David Hajdu is the music critic of The Nation. Hajdu is a professor at the Columbia University Graduate School of Journalism and has written on the arts for numerous publications, including The New York Times Magazine, The Atlantic Monthly, The New Yorker, The New York Review of Books, The New Republic, Rolling Stone, and Vanity Fair. As an editor and magazine writer, Hajdu has been a finalist for the National Magazine Award several times, and his articles and essays have been selected for a number of anthologies, including Best Music Writing, Best American Magazine Writing, The New York Times Arts & Culture Reader, and Best American Comics Writing.
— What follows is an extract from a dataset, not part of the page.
Machine-learning estimates for possibly hypothetical materials (not calculations)

[ML-r2SCAN+rVV10] triclinic C30H18N10PtCd6 (#2): cohesive energy with SOC = 5.10 eV per atom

Hajdu is the award-winning author of four books: Lush Life: A Biography of Billy Strayhorn; Positively 4th Street: The Lives and Times of Joan Baez, Bob Dylan, Mimi Baez Fariña and Richard Fariña; The Ten-Cent Plague: The Great Comic Book Scare and How It Changed America; and Heroes and Villains: Essays on Music, Movies, Comics, and Culture. He is a three-time finalist for the National Book Critics Circle Award and two-time winner of the ASCAP Deems-Taylor Award. Hajdu is presently at work on a history of popular music, to be published by Farrar, Straus and Giroux.